KASHKA with PROGRAM, BRENDAN PHILIP, JESSICA STUART FEW, GROUNDERS and THE THING IS as part of SOUNDCLASH at Harbourfront Redpath Sugar Stage (235 Queens Quay West), Saturday (July 13), 1:30 to 10:30 pm. Free. See listing.
The period after your long-time band's demise can be one of the most difficult for a musician. But Kat Burns isn't one to sit still.
When Forest City Lovers ended in 2012 after six years of making gorgeous orchestral folk-pop records and touring steadily, the frontwoman immediately refocused on her solo project, KASHKA, a more electronic affair.
Before long she'd teamed up with local producer James Bunton to collaborate on an alluring debut full-length, Vichada, which came out last summer.

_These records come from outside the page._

Au -6.319 1.575 3.069
Au -8.963 3.097 3.085
Au -6.3 4.621 3.087
Au -14.34 6.154 3.066
Au -8.925 6.173 3.052
Au -11.721 2.997 3.612
O -11.672 7.835 5.129
O -8.996 3.136 5.181
Ta -12.601 9.289 6.094

Au in place of one O atom (Au19Mg12O35Ta6, charge -3), loosely relaxed in r2SCAN:
72
Lattice="-7.1798 0 6.1673 -5.3845 9.31 0.0015 -8.9735 0 -6.1628" pbc="T T T"
O -9.848 1.538 -5.423
O -12.524 6.214 -5.182
Au -15.186 4.782 -3.157
Au -10.768 1.145 -3.094
Au -12.581 3.166 -3.073
Au -9.896 4.709 -3.117
Au -12.556 6.244 -3.12
Au -9.882 7.636 -3.082
Au -15.33 7.813 -3.061
Au -12.601 9.238 -3.086
Au -8.517 2.384 -2.846
O -15.279 1.508 -1.124
O -4.498 1.564 -1.069
O -4.386 4.734 -1.069
O -15.165 4.768 -1.122
O -12.576 6.165 -1.073
O -7.158 6.195 -1.068
O -9.903 7.773 -1.064
O -7.112 9.232 -1.112
O -9.753 4.748 -1.004
O -17.972 6.2 -1.029
O -12.443 9.29 -1.038
O -12.477 3.187 -0.941
O -7.132 3.227 -0.945
O -15.236 7.86 -0.896
O -9.988 1.539 -0.446
O -12.362 0.238 -0.343
Mg -16.191 3.135 -0.154
Ta -5.25 0.091 -0.096
Mg -2.687 1.576 -0.109
Mg -13.575 1.673 -0.135
Mg -5.333 3.152 -0.075
Ta -7.988 4.673 -0.08
Mg -16.124 6.196 -0.053
Mg -5.342 6.28 -0.06
Ta -0.035 0.035 -0.008
Mg -8.008 1.565 0.041
Mg -10.686 3.268 0.019
Ta -18.832 4.713 0.016
Ta -13.453 4.678 -0.015
Mg -10.702 6.263 0.011
Mg -18.795 7.835 0.015
Mg -13.32 7.753 -0.042
Mg -8.061 7.759 -0.042
Ta -16.01 9.238 0.271
O -3.588 0.006 0.789
O -14.452 3.272 0.772
O -17.101 4.655 0.934
O -6.171 1.533 0.967
O -3.555 3.23 0.965
O -11.69 4.759 0.992
O -6.252 4.756 0.974
O -14.262 6.149 1.01
O -8.863 6.185 1.003
O -11.534 7.823 0.993
O -6.248 7.829 0.956
O -19.932 9.239 1.016
O -8.837 3.282 1.052
O -16.97 7.58 1.074
O -14.093 9.196 1.069
Au -13.162 2.441 2.575
Au -11.017 1.093 2.736
Au -6.173 1.564 3.008
Au -11.631 7.74 3.034
Au -8.94 3.206 3.064
Au -11.623 4.745 3.054
Au -14.32 6.152 3.053
Au -8.913 6.251 3.06
Au -14.084 9.175 3.062
Au -9.312 9.021 3.284
O -9.041 3.23 5.083
O -11.661 7.827 5.074

Au in place of one O atom (Au19Mg12O35Ta6, charge -2, atomic moments summing to 0.8 μB), loosely relaxed in r2SCAN:
72
Lattice="-7.1798 0 6.1673 -5.3845 9.31 0.0015 -8.9735 0 -6.1628" pbc="T T T"
O -9.828 1.544 -5.418
O -12.521 6.209 -5.18
Au -15.199 4.764 -3.155
Au -10.743 1.181 -3.125
Au -12.593 3.189 -3.069
Au -9.88 4.692 -3.115
Au -12.563 6.241 -3.118
Au -9.878 7.635 -3.079
Au -15.316 7.831 -3.063
Au -12.601 9.231 -3.082
Au -8.479 2.386 -2.808
O -15.269 1.506 -1.128
O -4.493 1.555 -1.068
O -4.385 4.73 -1.066
O -15.165 4.76 -1.11
O -12.584 6.168 -1.07
O -7.16 6.197 -1.064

A follow-up is due in November, with Leon Taheny in the producer's chair.
"I took my time with the new one, and we came back a few times to overhaul it and cut out the songs that didn't fit," says Burns. "The sound is folkpoptronica, a term coined by my hometown [Whitby] newspaper: slightly edgier, with more organic instruments, but treated with electronic production."
Burns wrote many of the songs in transit, experimenting with a mobile recording set-up to capture ideas while on the road. Many are about loss, family history, love and hurt.
"Lyrically the album is pretty intense for me, but it felt like a tremendous catharsis to record. The goal was to make something that represents hard work and hopefully stirs the listener."
Getting nominated for Harbourfront's SoundClash Award has been a confidence booster. The award honours forward-thinking, cutting-edge Toronto musicians and is exposing her music to a wider audience even if she doesn't take home the $5,000 first prize.
As for Forest City Lovers, Burns, who's also a talented visual artist, admits to missing playing the songs, hanging out in the van and the familiarity of it all.
"I was scared of bringing it to a close, and frankly it's still not fully closed in my mind, but it was done out of necessity. My band members went back to school, had a baby. I just kept going.
"As a creative person, I have to challenge myself to start fresh sometimes. Often, inspiration hits in times of uncertainty, or you see things through a different lens. Those moments are important."